I can't insert these in parallel as there are duplicated nodes, or the t2/end of one insert is the t1/start node of the next. For some reason even when using transactions I seem to get duplicated nodes.
You can possibly get duplicates when merging if you simultaneously merge the same node the first time and don’t have a uniqueness constraint.
You can pass in an array of data via your driver and use it in the query. I suggest an array of maps, so you can access the properties of the map with dot notation.
Assuming you pass the data as “rows”, which is an array of maps with properties entity1, entity2, and relation, you can try the following:
Sure, if you have multiple threads merging on the same label and property value very close together, you can experience a race condition where neither thread matches, but each creates a node thinking one does not already exists. Once the node(s) are created and setup in the db, the merge will match and will not create a new node.
I have simulated this behavior by submitting the same task (which merged the same node) without latency to a thread pool. I observed duplicate nodes created from the first few threads. I was able to eliminate this behavior by adding a uniqueness constrain to the label/property.
I am not sure why you are "worried" about adding a uniqueness constraint. It will also add a primary key index, which will greatly improve your match/merges on the index's label/property.
interesting. but even with threads / or separate sessions / multiple async callbacks -
if these are transactions I would think the existence check is part of the same TX so there shouldn't be a duplicate created?
I'm running these with JS, and a bunch of async TXs with a Promise.all() to wait for them to complete. Is the transaction just safe within it's own process? That can't be
re constraint : worry is if i have one long sequence of inserts with the unwind and one node seems to be duplicated, then the whole sequence (transaction) would fail.

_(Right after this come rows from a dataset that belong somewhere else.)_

# Estimates from a network trained on simulations (not simulated directly)

According to ML-r2SCAN, Bi₄ZrS₄ [I4̄2m, no. 121] (remark: without LO-TO splitting) has a highest Γ-point phonon frequency of 308 1/cm. According to ML-r2SCAN, GeSe [Cmc2₁, no. 36] (remark: without LO-TO splitting) has a highest Γ-point phonon frequency of 240 1/cm. At the ML-r2SCAN level, NaZnN [P4/nmm] (remark: without LO-TO splitting) shows a highest Γ-point phonon frequency of 553 1/cm. According to ML-r2SCAN, CsAg₃F₆ [P1, no. 1] (remark: without LO-TO splitting) has a highest Γ-point phonon frequency of 440 1/cm. According to ML-r2SCAN, HfMnGe [P6̄2m, no. 189] (remark: without LO-TO splitting) has a highest Γ-point phonon frequency of 283 1/cm. At the ML-r²SCAN+U level, LaFeGe₂O₇ [P2₁/c, no. 14] (remark: without LO-TO splitting) shows a highest Γ-point phonon frequency of 867 1/cm. According to ML-r2SCAN, AgOsCl6 [R-3] (remark: without LO-TO splitting) has a highest Γ-point phonon frequency of 351 1/cm. At the ML-r2SCAN level, C₁₂H₈CuIN₂ [P1̄, no. 2] (remark: without LO-TO splitting) shows a highest Γ-point phonon frequency of 3108 1/cm.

# Output of a DFT surrogate for possibly hypothetical materials (not simulated directly)

compound & method & remark & formation energy [eV atom⁻¹] \\
\hline
amorphous Ge62Te29Se9 & ML-r²SCAN+rVV10 & a learned potential made the glass & 0.08 \\
amorphous Zr62W15B10Mo13 & ML-r²SCAN & a learned potential made the glass & 0.09 \\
Properties predicted by machine learning for real and hypothetical materials

Task: estimate the ML-r2SCAN+rVV10 with HSE06 band edges result for Nb(110) on Sr-ended SrZrO3(101) (orthorhombic perovskite structure).
Answer: electron Schottky barrier 0.8 eV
Sc3W on amorphous Al2O3 by ML-r2SCAN (remark: a learned potential made the glass) -> work of separation W_sep without relaxation 4.12 J/m^2
interface between HfAl3 and H-terminated diamond (110) by ML-r2SCAN with HSE06 band edges (remark: this method failed a lab check) -> φ_Bn 4.91 eV
In0.0625Ga0.9375Sb/AlP0.125Sb0.875 on InAs(110) by ML-HSE06 + SOC (remark: this method failed a lab check) -> band offset CBM(AlP0.125Sb0.875) − CBM(In0.0625Ga0.9375Sb) 0.33 eV
amorphous As21Te59Se20 by an ML model of a learned potential -> mass per unit volume 5.29 g cm⁻³
Mg (10-10)/1L GeS contact by ML-r2SCAN+rVV10 with HSE06 band edges (remark: this method failed a lab check) -> φ_Bn 0.61 eV
CdSiSb2 [I-42d] by ML-HSEsol -> static dielectric constant 15.0
cadmium aluminate [P21/m], migration of the cadmium vacancy, ion charge: 2, path: the easiest by ML-r2SCAN on a learned potential's paths -> activation barrier for hopping 0.77 eV
interface between PdIn and β-Ga2O3 (100) by ML-r2SCAN -> specific interface energy γ_i 1.21 J/m^2
MgHgS2 [Pna21] by ML-r2SCAN -> effective hole mass 1.53 m0
Ba3HfF10 [Cmcm], Al_Hf by ML-HSE06 (remark: further charges may be stable) -> E(0/-) - E_VBM 2.24 eV
Mg2ZnBN3 [I-4m2] by ML-G0W0 with spin-orbit coupling -> predicted electronic band gap 2.63 eV
Nb2Se3(111) surface [Fddd] by ML-r2SCAN -> E_vac − E_F 4.66 eV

Compound	Space group	Method	Remark	Result
SrCdGe	Pnma	ML-r2SCAN+rVV10	-	shear modulus 34 GPa
MnCo4Al6	I-42m	ML-GGA-PBEsol	-	electrical resistivity at 300 K 46 micro-ohm cm
Sr$_{4}$Zr$_{3}$O$_{10}$	I4/mmm	ML-DD-RSH-CAM with spin-orbit coupling	-	predicted energy band gap 6.3 eV
CaLa$_{3}$Ta$_{2}$AlO$_{7}$	I-4m2	ML-r²SCAN	-	shear modulus 76 GPa
Pd$_{2}$As/N-terminated diamond(001) contact	-	ML-r2SCAN with HSE06 band edges	this method failed a lab check	n-type Schottky barrier height 3.3 eV
a-Ni–Co–B (61 at.% Ni, 26 at.% Co and 13 at.% B)	-	ML-r²SCAN	a learned potential made the glass	gravimetric density 8.6 g/cm^3
AlV$_{24}$GaSb$_{6}$	R3m	ML-GGA-PBEsol	-	electrical resistivity at 300 K 198 micro-ohm cm
orthorhombic calcium titanate (010)/cubic silicon(110), lattice match 3	-	ML-r2SCAN+rVV10 with HSE06 band edges	-	band offset VBM(CaTiO$_{3}$) − VBM(Si) -3.0 eV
Approximate values from a learned model for possibly hypothetical materials (not simulated directly).

| Formula | Theory | Interfacial spacing d [Å] |
|---|---|---|
| Ni(001) on Bi2O3(010) (bismite structure) | ML-r²SCAN+rVV10 | 1.58 |
| Ni(001)/CaTiO₃(100) | ML-r²SCAN+rVV10 | 1.48 |
| Na(110)/TiO2-terminated SrTiO₃(001) | ML-r²SCAN+rVV10 | 1.63 |
| TiAl(101)/GaN(11−20) | ML-r²SCAN+rVV10 | 1.74 |
| Pd(001)/HfN(001) | ML-r²SCAN+rVV10 | 2.18 |
| Al(001)/TaN-terminated Ta₂N(10−11) | ML-r²SCAN+rVV10 | 1.60 |
| Re(0001)/B-terminated HfB₂(0001) | ML-r²SCAN+rVV10 | 1.85 |
| AgMg(110)/CuAlO₂(01−12) | ML-r²SCAN+rVV10 | 2.04 |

Y2NCl2 [P-3m1, no. 164] by ML-HSE06 → predicted energy band gap 0.00 eV
ordered Hf1.2Ti0.8ScN [P2/m, no. 10] by ML-r2SCAN → plasma energy ħω_p 2.22 eV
Estimates, from a fitted model

# ML-estimated Young modulus [GPa]; ML-estimated thermal conductivity κ [W/(m K)]; ML-estimated enthalpy of formation [eV/at.]
PtMgOGe = 134 13.2 -1.41
Ti₀.₆₅Ta₀.₀₈₂₅Mn₀.₀₂₇₅V₀.₂₄C = 459 19.3 -0.83
Sr₈Cs₃In₄Se₅ = 37.1 1.71 -1.27
CaNdMgNbO₆ (space group I-4) = 198 2.11 -3.35
W₀.₂₃₁Ta₀.₀₉₉Fe₀.₂₂Al₀.₄₅ = 292 7.9 -0.27
BaGdSeO = 84 2.71 -2.73
K₁₉Al₆InO₂ = 12.5 4.42 -0.27
ZrMoCuC = 199 16.9 -0.39
Ta₀.₆₉Zr₀.₃₁C = 496 37.4 -0.87
C₀.₉₉₇₅Si₀.₀₀₂₅ = 1154 1842 -0.04
Sc₂Ti₂O₇ = 258 3.24 -3.56
ZrCoP = 291 9.6 -1.19
Zn₀.₈₅Sb₁.₁₅Ru₂.₀₄ = 206 21.3 -0.21
Zr₂.₈₃Ni₂Sn₀.₁₇ = 131 5.8 -0.48
Ti₀.₀₉V₀.₉₁C = 454 24.9 -0.55
H₅I₂N₃F₄ = 13.9 0.91 -0.62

It would be better to figure out where the dupe is coming from...
I am referring to multiple threads, which should always use their own session, as sessions are not thread safe. As such, each thread would have their own transaction. Transactions are not aware other transaction’s write until they are committed. This can cause a race condition with a merge, when multiple transactions are merging the same node and it doesn’t already exist. The race condition is eliminated with a uniqueness constraint. I am sure there is some locking in this case to make sure the merges are sequential.
But if the constraint throws an error, would that mean the whole transaction would fail?

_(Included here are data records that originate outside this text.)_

## Ta(110) in contact with Mo-terminated SrMoO3(001) (cubic perovskite structure)
ML-r²SCAN+rVV10 results
remark: this method failed a lab check
work of interfacial separation per unit area: 3.5 J/m2

## P63/mmc K3Bi(0001)/P63/mmc MoSe2(0001) stack
ML-r²SCAN+rVV10 results
remark: this method failed a lab check
interface separation energy: 0.4 J/m2

## Fe4Pd3Pt9 (space group P21/m)
ML-r2SCAN results
predicted energy gap: 0.0 eV

## ruthenium (space group P63/mmc), isolated Cu impurity
ML-r2SCAN results
solution energy referenced to the solute's elemental chemical potential: 0.9 eV

## Sn3In3ZrY4Sb8 (space group I4/m)
ML-r²SCAN+rVV10 results
E_f: -0.6 eV atom⁻¹

## AuIn2 on diamond(001)
ML-r²SCAN with HSE06 band edges results
remark: this method failed a lab check
φBn: 4.5 eV

## amorphous Zn0.6Y0.4O0.73N0.31 on 4H-SiC
ML-r²SCAN with hybrid band edges results
remark: a learned potential made the glass; this method failed a lab check
conduction band offset of Zn0.6Y0.4O0.73N0.31 with respect to 4H-SiC: -1.2 eV

## amorphous molybdenum-niobium-cobalt (48 at.% Mo, 35 at.% Nb and 17 at.% Co)
ML-r2SCAN results
remark: a learned potential made the glass
density: 9.2 g/cm³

ML-DFT (r2SCAN) gives rhombohedral Ca3CsO6Sb (space group R-3c, #167) an effective mass of electrons of 0.45 m0. ML-r2SCAN+rVV10 predicts that orthorhombic BiHTe2 (space group Pnma, #62) has an effective mass of electrons of 0.266 m0. ML-DFT (r2SCAN) predicts that triclinic B6Ba2Mg2O13 (space group P-1, #2) has an effective mass of electrons of 0.57 m0. ML-r2SCAN+rVV10 predicts that Cs2SeCl6 (space group Fm-3m) has an effective mass of electrons of 0.66 m0. ML-r2SCAN+rVV10 predicts that orthorhombic CsPdRbS2 (space group Imm2, #44) has an effective mass of electrons of 1.12 m0. ML-r2SCAN+U gives monoclinic Cu2Li3Mg2O22V9 (space group C2, #5) an effective mass of electrons of 10.0 m0. ML-DFT (r2SCAN) predicts that trigonal CsF6KTe (space group P3, #143) has an effective mass of electrons of 2.49 m0. ML-r2SCAN+U+rVV10 predicts that Mg2CoBr6 (space group P-31m) has an effective mass of electrons of 26.1 m0. ML-r2SCAN+rVV10 predicts that monoclinic CsC6HO4Cl2·2H2O (space group P2_1/c, #14) has an effective mass of electrons of 3.9 m0. ML-r2SCAN+rVV10 predicts that monoclinic AsO6P2Rb3 (space group Cc, #9) has an effective mass of electrons of 2.02 m0. ML-HSE06 with spin-orbit coupling where it matters, over all directions gives hexagonal O9Y2Zr3 (space group P6_3/m, #176) (carriers: electrons) an effective mass of electrons of 1.00 m0. ML-r2SCAN+U gives monoclinic NiO6PtSm2 (space group P2_1/c, #14) an effective mass of electrons of 2.45 m0. ML-DFT (r2SCAN) gives KCu2NbS4 (space group Ama2) an effective mass of electrons of 2.70 m0. ML-r2SCAN+rVV10 predicts that orthorhombic AlAs3Sr3 (space group Cmce, #64) has an effective mass of electrons of 0.54 m0. ML-r2SCAN+rVV10 gives tetragonal Ag2HI (space group I-42d, #122) an effective mass of electrons of 0.224 m0. ML-DFT (r2SCAN) predicts that hexagonal Ba2H3NO6 (space group P-62m, #189) has an effective mass of electrons of 4.9 m0. ML-r2SCAN+rVV10 predicts that orthorhombic Ga6O8Sb3Se4 (space group Pna2_1, #33) has an effective mass of electrons of 1.65 m0. ML-DFT (r2SCAN) gives orthorhombic Fe5N3O3 (space group Pmm2, #25) an effective mass of electrons of 3.6 m0. ML-DFT (r2SCAN) gives Ba2BSbO6 (space group R-3) an effective mass of electrons of 0.53 m0. ML-r2SCAN+rVV10 gives trigonal Br4CsI4Nb3S (space group P3m1, #156) an effective mass of electrons of 2.9 m0. ML-DFT (r2SCAN) gives cubic AlGeLaO6Sr (space group F-43m, #216) an effective mass of electrons of 0.42 m0. ML-DFT (r2SCAN) predicts that triclinic AgCdF6 (space group P-1, #2) has an effective mass of electrons of 7.3 m0. ML-r2SCAN+rVV10 predicts that RbSnCl2F (space group P21/m) has an effective mass of electrons of 0.79 m0. ML-r2SCAN+rVV10 gives Fr2KLaCl6 (space group Fm-3m) an effective mass of electrons of 8.4 m0.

Learned estimates of DFT results (not first-principles results)

With an ML model of a learned potential, we obtain for Al2O3-SiO2-TiO2 glass (molar ratio 37.9:56.6:5.5) a mass density (ρ) of 2.56 g/cc.

With ML-r2SCAN+rVV10, we obtain for the (11-1) surface of GdCO (C2/m) a valence band maximum below the vacuum level of 5.83 eV.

Estimates, from a fitted model

For each compound: ML-estimated shear modulus [GPa]; ML-estimated energy of formation [eV/atom]; ML-estimated volume per atom [Å^3]; ML-estimated highest optical phonon frequency [cm⁻¹]; ML-estimated incompressibility [GPa]
Cd0.1Mg1.9Si0.79Sn0.2Sb0.01 | 42 -0.23 22.2 300 52
Ti3Si0.66Ge0.34C2 | 140 -0.90 12.07 681 175
ZrTi2 | 36 -0.04 19.58 223 98
Ti0.9Ta0.1C0.97 | 200 -0.98 10.57 695 251
Mo0.9W0.1 | 130 -0.02 15.54 268 273
TaSiW | 140 -0.45 15.11 441 255
Mn0.37Zn0.75Fe2.25Sb0.63 | 51 -0.09 14.15 303 109
TiMn | 61 -0.27 14.03 288 128
CCr2Zn | 90 -0.12 11.15 663 168
MgTi5Nb3Ga3O23 | 74 -2.92 11.12 866 179
Zr2.15Ni2Sn0.85 (#136) | 65 -0.63 17.06 269 148
CeCo6Sn4 | 61 -0.26 16.35 284 126
Fe0.9241Mn0.0189O | 51 -1.46 10.08 426 158
Eu0.42Al4.93Sb7.07Ni4 | 45 -0.38 20.9 345 86
Ta2NiRh2F18 | 22 -2.59 13.13 737 30.5
V11Co | 55 -0.08 13.49 306 175
KTbO2 | 53 -3.04 16.37 463 85
Re0.68Mo0.32C | 250 -0.13 10.19 678 408
Ta2Al2Ga2NiO12 | 100 -2.77 10.38 894 200
Co0.1Pt0.9 | 80 -0.03 14.65 195 273
Ba0.92Ni4Sb4.9Sn7.1 | 43 -0.32 22.9 210 84
BaZrTeO6 | 42 -2.63 15.75 715 86
Nb2SiC | 120 -0.61 13.62 635 214
Ru0.8Fe0.2 | 160 0.04 13.35 258 283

so if i had a big UNWIND in there all nodes would fail if one were to be a duplicate...
then maybe I need a way within cypher to create a set of individual transactions?
But I think the TX handling was at the driver level, not within cypher itself.

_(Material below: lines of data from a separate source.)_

According to ML-r²SCAN, Er<sub>2</sub>MnFeGe<sub>2</sub>C (No. 8) has a plasma frequency of 1.8 eV.
According to ML-r²SCAN, CaZn<sub>3</sub>In<sub>6</sub>Pd<sub>2</sub>Pt<sub>9</sub> (No. 164) has a plasma frequency of 5.2 eV.
According to ML-r²SCAN, SrMg<sub>6</sub>Ge<sub>2</sub> (No. 123) has a plasma frequency of 4.8 eV.
At the ML-r²SCAN level, Ag<sub>2</sub>Al<sub>5</sub> (No. 166) shows a plasma frequency of 8.0 eV.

{"formula": "amorphous Mo64Hf36 oxide", "xc": "ML-r²SCAN with HSE06's shift", "remark": "a learned potential made the glass; this method failed a lab check", "estimated Tauc bandgap Eg [eV]": 4.04}
{"formula": "a-Ti79Ge8Sb13 (at.%)", "xc": "ML-r²SCAN with HSE06's shift", "remark": "a learned potential made the glass; this method failed a lab check", "estimated Tauc bandgap Eg [eV]": 2.76}
{"formula": "non-crystalline (La2O3)0.61(TiO2)0.305(Ta2O5)0.085", "xc": "ML-r²SCAN with HSE06's shift", "remark": "a learned potential made the glass; this method failed a lab check", "estimated Tauc bandgap Eg [eV]": 4.74}
{"formula": "non-crystalline Ta31Ca10Ge41Se18 (at.%)", "xc": "ML-r²SCAN with HSE06's shift", "remark": "a learned potential made the glass; this method failed a lab check", "estimated Tauc bandgap Eg [eV]": 1.97}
crystal & symmetry & functional & volume-normalized absorption cross section of a small nanosphere in water (700–1350 nm) [μm²/μm³] \\
\hline
Ca3Pt4Ge13 & Pm-3n & ML-r2SCAN & 4.36 \\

Co1 F6 Sr2 (P2$_{1}$/c, monoclinic) | ML-r2SCAN+U | estimated band gap volume deformation potential: 0.58 eV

Surrogate-model predictions for known or invented materials:

With ML-DFT (r2SCAN), we obtain for monoclinic YbTaP2 (P2/m) a least unscreened plasma energy over polarisations of 1.8 eV. Calculations on orthorhombic Ba12Mg4Zn3In9 (Cmcm) with ML-DFT (r2SCAN) yield a least unscreened plasma energy over polarisations of 1.0 eV. With ML-DFT (r2SCAN), we obtain for tetragonal SrNiRuGa2 (I-4m2) a least unscreened plasma energy over polarisations of 1.9 eV. With ML-DFT (r2SCAN), we obtain for orthorhombic YAl6Cu6 (Immm) a least unscreened plasma energy over polarisations of 4.8 eV. With ML-DFT (r2SCAN), we obtain for Sr2Pt2Sn3 (C2/m) a least unscreened plasma energy over polarisations of 3.5 eV. With ML-DFT (r2SCAN), we obtain for tetragonal YScNiRu (P4mm) a least unscreened plasma energy over polarisations of 3.5 eV. Calculations on monoclinic YMnBe2RhAu11 (C2/m) with ML-DFT (r2SCAN) yield a least unscreened plasma energy over polarisations of 3.8 eV. Calculations on orthorhombic Sr2NiAuAl4 (Amm2) with ML-DFT (r2SCAN) yield a least unscreened plasma energy over polarisations of 3.5 eV.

If I make lots of individual calls, it seems the latency or whatever the issue is makes each one take around a second even though my dataset is still tiny.
An exception will be thrown. If you are using auto-commit transactions the whole thing will be rolled back. You could use a transaction function so you can handle the exception.
You should try not to insert duplicate data if you know you have a uniqueness constraint, so it should not happen with frequency.
The point of the uniqueness constraint is to avoid duplicates. It’s necessary if this is important to you. I would rather have an exception then create duplicates when uniqueness is a requirement or expected.
You should have a uniqueness constraint on any property you are using to merge nodes on. You should consider these properties as primary keys.
Keep in mind the situation we are discussing is a race condition where you merge the same node concurrently for the first time and very close in time. Once the node is setup in the db thus is not an issue. There is locking you may content with if you try to update the same node concurrently, but thuu it a standard stuff to deal with it in a multiuser application.